> **TEXT PROVIDED**
=======
Building a YouTube Channel in Public

Bootstrapping a YouTube Channel With Code

I decided to start a YouTube channel around one simple idea:

What is actually possible with code?

This project is mostly for fun. I want to explore YouTube as a platform and experiment with areas of coding I haven’t touched before. Instead of overthinking it, I’m learning by building in public.

And the first thing I’m building is the tooling for the channel itself.

Building the Tools First

The first series is focused entirely on bootstrapping the channel.

Instead of manually recording and editing everything, I’m creating small tools that help me produce better videos. I build the tools, use them to create videos, then improve them as I go.

Over time, I plan to make these tools available to others.

I’m also delegating as much of the coding as possible to AI tools.
Part of this journey is exploring how far AI-assisted development can go, and where it still needs human input.

The First Attempt

I wanted to create a welcome video with a clean terminal-style look.

So I opened iTerm and recorded myself typing the text.

It looked… bad.
Everything was off. The typing felt awkward. It wasn’t what I had imagined.

Here’s that first version:

Instead of trying to fix the recording setup, I decided to build something better.

A Simple Terminal Typer App

I wrote a small terminal-typer app that simulates typing and exports directly to video.

That way I can:

  • Control timing
  • Replay scripts consistently
  • Generate clean output every time

Here’s how it looks like:

Using it, I recreated the welcome video, and it turned out much closer to what I originally wanted.

Here is the current version of the welcome video:

This is just the beginning.

Right now, I’m focused on building the foundation.

If you’d like to follow the journey, consider subscribing
And if there’s something you’d like to see me build, let me know.

If you watched the videos, you’ll notice they’re still silent.
Adding audio is one of the next steps in this experiment.
=======
> **PROBLEM TO WORK ON**
According to the text on building a YouTube channel in public, which application did the writer open to record the first version of the welcome video?
=======
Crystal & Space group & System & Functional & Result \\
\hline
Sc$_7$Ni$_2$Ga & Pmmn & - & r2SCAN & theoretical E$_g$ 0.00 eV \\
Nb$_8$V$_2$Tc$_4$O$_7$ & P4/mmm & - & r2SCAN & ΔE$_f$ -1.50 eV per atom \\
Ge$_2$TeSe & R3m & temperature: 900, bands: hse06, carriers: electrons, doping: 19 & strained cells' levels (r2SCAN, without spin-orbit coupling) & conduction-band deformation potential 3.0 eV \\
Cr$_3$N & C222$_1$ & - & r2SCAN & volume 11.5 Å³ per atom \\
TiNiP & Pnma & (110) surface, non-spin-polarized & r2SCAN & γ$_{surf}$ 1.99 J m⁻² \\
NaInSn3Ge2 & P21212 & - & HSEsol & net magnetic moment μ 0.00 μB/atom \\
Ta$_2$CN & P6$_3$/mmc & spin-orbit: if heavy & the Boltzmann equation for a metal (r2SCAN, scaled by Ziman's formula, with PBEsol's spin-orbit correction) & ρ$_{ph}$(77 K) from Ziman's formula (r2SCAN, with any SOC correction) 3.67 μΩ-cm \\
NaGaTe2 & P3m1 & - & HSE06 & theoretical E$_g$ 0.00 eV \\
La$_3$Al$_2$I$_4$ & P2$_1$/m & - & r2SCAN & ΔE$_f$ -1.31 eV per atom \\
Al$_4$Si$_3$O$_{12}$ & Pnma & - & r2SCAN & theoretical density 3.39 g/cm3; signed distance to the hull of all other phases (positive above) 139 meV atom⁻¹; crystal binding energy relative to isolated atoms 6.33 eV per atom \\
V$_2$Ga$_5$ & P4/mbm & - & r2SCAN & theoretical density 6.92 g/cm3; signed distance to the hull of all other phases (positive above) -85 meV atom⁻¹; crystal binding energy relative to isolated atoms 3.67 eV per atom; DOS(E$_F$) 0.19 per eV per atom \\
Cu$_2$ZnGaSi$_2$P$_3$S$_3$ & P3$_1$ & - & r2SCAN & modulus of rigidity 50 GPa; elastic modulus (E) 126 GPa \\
=======
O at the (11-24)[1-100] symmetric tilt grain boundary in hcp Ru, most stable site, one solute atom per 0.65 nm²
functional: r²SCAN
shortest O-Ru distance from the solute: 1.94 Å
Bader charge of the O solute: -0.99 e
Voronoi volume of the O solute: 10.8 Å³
=======
> **TASK RESULT**
iTerm